My next encounter with Eamonn Marra was at the 2020 Nelson Pukapuka talks. He was in conversation with Ro Cambridge, facilitator, and Lil O’Brien, talking about the balance between tragedy and comedy in real life.
Depression is not funny, nor is being rejected by your parents for being gay. How do you connect to the reader, draw attention to a challenging topic through comedy?
The conversation inspired me sufficiently to purchase both books; see my review of Lil O’Brien’s ‘Not that I’d kiss a girl’.
Comedy and I are not on good terms. Comedians often talk fast, which is difficult with my shabby hearing. Comedy is too often at the expense of other people. It’s easy to laugh about others, but, as I’d been the butt of other people’s jokes as a child too often, I just don’t like it.
Eamonn Marra pokes fun at himself. With dry humour he describes how depression looks for him. The withdrawal from the world, into a dark room. Shutting out his flatmates and relating to characters on the internet. Obsession. The refusal to address real life challenges of increasing debt and the inability to address those challenges. Later in the book he writes about his desire to get out of the mess, and the challenges that creates. Unable to pay rent he moves in with his mother, painting a fence instead of paying rent. His quiet hope of connection fails - his mother posts about her son on the internet yet is unavailable for a conversation. Any conversation, not just a meaningful connection..
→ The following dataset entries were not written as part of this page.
Relaxed structures from a DFT study of interstitial N at the metastable form of the coincidence interface of C54 TiSi2(001) with N-terminated wurtzite AlN(000-1)

They can include metastable forms and reference structures, such as a clean host or a free molecule. Learned potentials proposed many of the starting structures, and made any amorphous part.

A periodic cell (Al36N37Si54Ti27), relaxed in r2SCAN with the first 30 atoms held:
154
Lattice="9.5153 0 0 4.7153 8.2648 0 0.8578 1.5843 25.1035" pbc="T T T"
N 3.264 2.288 20.747
N 4.846 5.055 20.742
N 11.171 5.067 20.727
N 8.016 5.071 20.821
N 9.573 7.799 20.839
N 6.41 7.801 20.876
N 6.425 2.31 20.958
N 9.617 2.317 20.951
N 12.746 7.788 20.97
Al 4.761 3.267 21.393
Al 11.278 3.281 21.377
Al 6.401 5.943 21.395
Al 12.765 5.861 21.38
Al 9.617 5.959 21.353
Al 7.999 8.756 21.404
Al 8.016 3.275 21.486
Al 11.121 8.715 21.503
Al 14.354 8.726 21.539
Si 3.304 4.128 23.579
Ti 5.778 2.685 23.942
Si 5.774 5.519 23.864
Si 10.285 5.495 23.869
Si 7.996 9.505 23.86
Ti 10.445 2.698 23.997
Si 8.1 3.957 23.974
Ti 8.064 6.863 24.004
Ti 12.829 6.898 23.989
Si 5.597 8.288 24.005
Si 10.604 8.311 23.977
Si 12.884 9.576 24.112
Si 3.609 1.791 0.903
Ti 10.811 3.181 0.852
Si 6.066 0.44 1.008
Si 1.365 0.452 0.963
Si 8.414 1.788 1.01
Ti 6.043 3.187 0.963
Si 3.701 4.578 0.959
Si 8.465 4.58 0.971
Si 5.982 5.925 0.991
Si 10.762 5.921 1.004
Ti 8.393 7.312 0.953
Ti 13.168 7.311 1.101
Si 3.719 0.466 3.084
Si 8.463 0.466 3.148
Si 1.256 1.807 3.073
Si 6.017 1.796 3.116
Ti 3.675 3.167 3.09
Ti 8.418 3.196 3.117
Si 10.833 4.538 3.076
Si 6.072 4.574 3.114
Si 3.622 5.88 3.145
Si 8.368 5.927 3.107
Ti 6.019 7.325 3.111
Ti 10.785 7.309 3.129
Ti 2.48 1.109 5.229
Ti 7.237 1.113 5.243
Si 4.882 2.494 5.241
Si 9.644 2.498 5.225
Si 2.444 3.841 5.203
Si 7.196 3.866 5.235
Ti 9.604 5.236 5.219
Si 12.002 6.641 5.24
Si 7.247 6.656 5.246
Si 4.789 7.981 5.239
Si 9.534 7.983 5.238
Ti 4.846 5.245 5.253
Si 2.511 2.516 7.35
Si 7.25 2.496 7.327
Si 4.82 3.85 7.347
Ti 12.018 5.228 7.319
Ti 4.891 1.077 7.404
Ti 9.67 1.108 7.363
Si 9.605 3.874 7.364
Ti 7.184 5.277 7.383
Si 9.608 6.626 7.355
Si 4.856 6.699 7.382
Si 7.158 7.977 7.398
Si 11.977 7.974 7.401
Si 8.457 1.866 9.324
Si 3.623 1.858 9.412
Si 10.846 5.83 9.372
Ti 6.128 3.248 9.457
Ti 10.766 3.161 9.536
Si 3.814 4.627 9.493
Si 8.46 4.612 9.465
Si 10.662 8.267 9.547
Si 5.929 6.051 9.563
Ti 8.281 7.282 9.612
Ti 13.075 7.36 9.709
Si 5.989 8.633 9.695
N 6.25 2.431 11.352
Ti 4.313 3.123 11.51
Ti 8.116 3.165 11.512
Ti 9.688 5.718 11.513
Si 6.823 0.776 11.616
Si 9.305 0.838 11.619
Si 7.113 5.674 11.581
Si 8.081 8.925 11.614
Si 12.507 5.614 11.749
Si 11.262 3.582 11.932
N 6.459 5.961 13.35
N 11.193 8.74 13.376
N 14.356 8.733 13.414
N 12.795 5.999 13.543
N 7.985 8.72 13.45
N 4.777 3.241 13.586
N 8.037 3.206 13.608
N 9.631 6.01 13.582
N 11.149 3.233 13.694
Al 6.403 2.356 13.985
Al 8.056 5.041 14.017
Al 4.867 5.056 14.012
Al 6.407 7.775 13.962
Al 9.602 7.818 14.008
Al 12.773 7.822 14.021
Al 3.248 2.3 14.083
Al 9.571 2.285 14.103
Al 11.179 5.109 14.125
N 6.432 2.289 15.914
N 4.861 5.081 15.925
N 8.008 5.063 15.936
N 6.399 7.808 15.878
N 9.598 7.849 15.911
N 12.754 7.838 15.914
N 3.252 2.281 15.973
N 9.601 2.272 15.985
N 11.197 5.072 16.002
Al 4.858 3.218 16.45
Al 8.007 3.214 16.484
Al 11.18 3.212 16.495
Al 6.437 5.986 16.484
Al 9.586 6.001 16.465
Al 12.788 6.004 16.485
Al 7.987 8.718 16.484
Al 14.339 8.723 16.528
Al 11.174 8.755 16.515
N 4.867 3.217 18.358
N 8.018 3.215 18.414
N 11.179 3.215 18.383
N 6.434 5.994 18.372
N 9.584 5.997 18.358
N 12.78 6.007 18.373
N 7.987 8.711 18.374
N 11.179 8.739 18.429
N 14.335 8.727 18.437
Al 3.268 2.296 18.879
Al 4.849 5.06 18.881
Al 8.014 5.065 18.922
Al 11.179 5.069 18.858
Al 9.579 7.812 18.942
Al 6.434 2.312 18.993
Al 9.611 2.306 18.995
Al 6.412 7.807 18.977
Al 12.757 7.808 19.019

A periodic cell (Al36N37Si54Ti27), relaxed in r2SCAN with the first 30 atoms held:
154
Lattice="9.5153 0 0 4.7153 8.2648 0 0.8578 1.5843 25.1035" pbc="T T T"
N 3.264 2.288 20.747
N 4.846 5.055 20.742
N 11.171 5.067 20.727
N 8.016 5.071 20.821
N 9.573 7.799 20.839
N 6.41 7.801 20.876
N 6.425 2.31 20.958
N 9.617 2.317 20.951
N 12.746 7.788 20.97
Al 4.761 3.267 21.393
Al 11.278 3.281 21.377
Al 6.401 5.943 21.395
Al 12.765 5.861 21.38
Al 9.617 5.959 21.353
Al 7.999 8.756 21.404
Al 8.016 3.275 21.486
Al 11.121 8.715 21.503
Al 14.354 8.726 21.539
Si 3.304 4.128 23.579
Ti 5.778 2.685 23.942
Si 5.774 5.519 23.864
Si 10.285 5.495 23.869
Si 7.996 9.505 23.86
Ti 10.445 2.698 23.997
Si 8.1 3.957 23.974
Ti 8.064 6.863 24.004
Ti 12.829 6.898 23.989
Si 5.597 8.288 24.005
Si 10.604 8.311 23.977
Si 12.884 9.576 24.112
Si 3.612 1.799 0.904
Ti 10.813 3.186 0.851
Si 6.069 0.446 1.01
Si 1.366 0.456 0.964
Si 8.415 1.794 1.015
Ti 6.045 3.193 0.967
Si 3.704 4.582 0.964
Si 8.467 4.581 0.974
Si 5.982 5.925 0.996
Si 10.763 5.924 1.004
Ti 8.394 7.316 0.954
Ti 13.17 7.315 1.105
Si 3.72 0.469 3.084
Si 1.251 1.816 3.073
Si 6.014 1.802 3.126
Ti 3.675 3.171 3.101
Ti 8.414 3.202 3.131
Si 10.837 4.542 3.076
Si 6.072 4.58 3.127
Si 8.367 5.935 3.105
Ti 6.015 7.332 3.112
Ti 10.784 7.312 3.128
Si 8.457 0.47 3.159
Si 3.62 5.886 3.157
Ti 2.482 1.125 5.221
Si 9.645 2.502 5.24
Si 2.445 3.853 5.21
Ti 9.603 5.244 5.208
Si 7.243 6.654 5.242
Si 12.002 6.669 5.248
Si 9.536 7.996 5.236
Ti 7.238 1.131 5.259
Si 4.883 2.503 5.269
Si 7.191 3.866 5.263
Ti 4.844 5.25 5.27
Si 4.798 8.004 5.251
Si 2.509 2.529 7.346
Ti 12.023 5.247 7.315
Si 9.628 6.631 7.335
Si 7.149 7.992 7.346
Ti 4.884 1.069 7.423
Ti 9.669 1.125 7.403
Si 7.228 2.502 7.394
Si 4.844 3.847 7.404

Each of the short chapters details one aspect of his depression, and what lies beneath that often used, sometimes misused word. He challenges and provokes - the opening essay is about internet sex. He takes us to the dark sad places of the internet, and into his mind how he experiences them. He writes about his food habits. I’d be depressed too if I had to survive on his chosen diet. He writes about his obsession with a wart on his hand, and how he deals with it. In all detail, which is pain inducing just reading it, and gross.
Eamonn Marra can write - detail, detail, detail, his writing skills make the unpalatable subject matter entertaining. The book deserves its place on the long list of the 2021 Ockham book awards - in the fiction category, as while he’s mining his experience he assures that the content of this book is fiction.
This book made me cringe. It made me laugh. It provoked new ways of thinking. It stays in my mind months after I finished reading it. Yes, highly recommended.
Eamonn Marra was interviewed on Radio NZ. He decided to move on from mining his depression for his art - I’m looking forward to his next book; I wonder what the topic will be?